I sent the following email to the Senator Dodd's Senate Banking (...) Committee:

Two things:

1. It seems to me that Secretary Paulson and Chairman Bernanke are using people's fears over their retirement funds and mortgages to hide the problems in the $62 Trillion credit default swap industry (amount per Bloomberg news today).

2. I couldn't believe my ears when I heard Chairman Bernanke say we couldn't limit executive pay because they then might not participate in the bailout, letting their companies fail instead.

These two are the problem ... looking to them for a solution is leting the fox guard the hen house.

Let me see if I understand these credit default swaps (CDS) ...

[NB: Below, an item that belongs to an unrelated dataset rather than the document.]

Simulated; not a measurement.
{"formula": "BaAu2Zn", "space_group": "Pnma", "property": "plasma frequency and Fermi velocity", "method": {"name": "r²SCAN", "program": "The DFT code and BoltzTraP2 26.3.1", "known_error": "In our tests on 28 metals, its plasma frequencies missed the measured ones by 13% in the median and were mostly too high, most of all in the magnets Fe and FeSn, at 1.7 and 2.6 times the measured."}, "notes": ["BoltzTraP2 interpolated the bands from 1710 irreducible k-points. The sums over the Fermi surface are at 300 K, without spin–orbit coupling. The plasma frequency is Drude's, unscreened. All electrons are taken to have one mean free path λ, which isn't calculated. Correlations that make electrons heavier are left out."], "values": {"plasma_frequency_eV": 3.6, "rms_fermi_velocity_1e5_m_per_s": 5.25, "resistivity_times_mean_free_path_1e-16_ohm_m2": 21.7, "lowest_plasma_frequency_eV": 3.11, "highest_plasma_frequency_eV": 4.41, "resistivity_times_mean_free_path_along_best_axis_1e-16_ohm_m2": 14.6, "resistivity_times_mean_free_path_along_worst_axis_1e-16_ohm_m2": 29.2}, "structure": {"cell": {"a": 8.159, "b": 7.271, "c": 6.405}, "sites": [["Ba", "4c", 0.027, 0.25, 0.1412], ["Au", "8d", 0.1687, 0.0576, 0.5801], ["Zn", "4c", 0.361, 0.25, 0.8522]], "relaxed_in": "r²SCAN", "starting_structure": "a calculated one from the Alexandria database"}, "ground_state": {"method": "r²SCAN", "program": "dft", "energy_above_hull_meV_per_atom": 67, "magnetic_order": "none"}, "notes_on_the_results": {"notes": ["The plasma frequency is 4.41 eV along b, 3.11 along a and 3.11 along c, with a root mean square of 3.60. On their own k-mesh, these sums have 0.43 states per eV and atom at the Fermi level.", "The resistivity times λ is 14.6 × 10⁻¹⁶ Ω m² along b, 28.3 along a and 29.2 along c, with a harmonic mean of 21.7."]}, "run_times": {"this_property": ["r²SCAN single point with band energies, 11 runs (16 atoms, 120 k-points): from 15 s (bands at 45 k-points) to 39 s (bands at 320 k-points) on 16 vCPUs, summing to 5.4 min.", "BoltzTraP2, band interpolation and Boltzmann transport, 5 runs (16 atoms, 8 bands): from 4 s (45 irreducible k-points) to 16 s (1,710 irreducible k-points) on 4 vCPUs (Intel Xeon), summing to 34 s.", "Together these used 88 vCPU-minutes."]}}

They are a form of insurance ... highly profitable to the issuers up to now ... depending how the rate of default ... which was calculated as relatively manageable ... up to now ... when the sub-prime mortgages went in the tank ... meaning that sub-prime default's could bring down the whole $62 Trillion CDS thing ...

See ... the brilliant global financial sector mathematicians calculated the default risk as manageable with big payouts to the "insurance" salespersons ... so they took their fees upfront ...

oops!

So ... the REAL problem seems to be that if the mortgages go south ... they exceed the CDS inndustry rate of default and the $62 Trillion CDS industry goes south right behind it ... now THAT is going to be exciting!

Will the $700 Billion stem the southward flow? I don't think anyone knows for sure.

Anyhow that's how I would look at it ...

What's more ...

It seems obvious that the reason that Secretary Paulson and Chairman Bernanke want unrestricted flexibility in the use of the $700 Billion is that they do not KNOW where the money needs to go to stave off the collapse of the $62 Trillion CDS industry ...

Now THAT would explain their urgency and fear ...

The problem then becomes of their not being up front with us or Congress ... apparently because "they know what is best for us" and "we can't handle the truth."

And without transparency we don't know if this will work.

So what they are really telling us -- in my opinion -- is that if the plan is not approved, the $62 Trilllion CDS industry will in all likelihood fail ... and if it is approved, we don't know whether it will fail or not.

And Paulson and Bernanke want us to trust them?!

OK, that being said ... let's take another look at the credit default swaps (CDS) ... because from my pov, unless we get a handle on the risk involved in these things we don't know whether the the $700 Billion bailout will work or not ...

See, apparently CDS's were sold as insurance without the "experience" analyses of rates of disability, morbidity, mortality, fertility and other contingencies as in the forms of insurance with which we are more familiar. The actuaries (specialized mathematicians) used SOMETHING to calculate the rates for selling CDS's. The Senate banking committee looking into this mess should be asking for the THAT information ... to determine just how big a scam has been perped by the global financial sector gurus.

I would suggest that they based the rates on a guess with an eye toward how much they could generate in fees and bonuses, and NOT on anything real ... and if that can be proved, isn't it fraud? or shouldn't it be?

I mean, if you paid life insurance to an insurance company only to find out the company was going bankrupt because it had not set aside enough to pay off your policy ... but had paid its salespersons and executives high salaries, fees, and bonuses ... and then asked your heirs to take out a loan to pay off your policy?

And somebody actually thought this was a good idea? ANY kind of idea except bad?!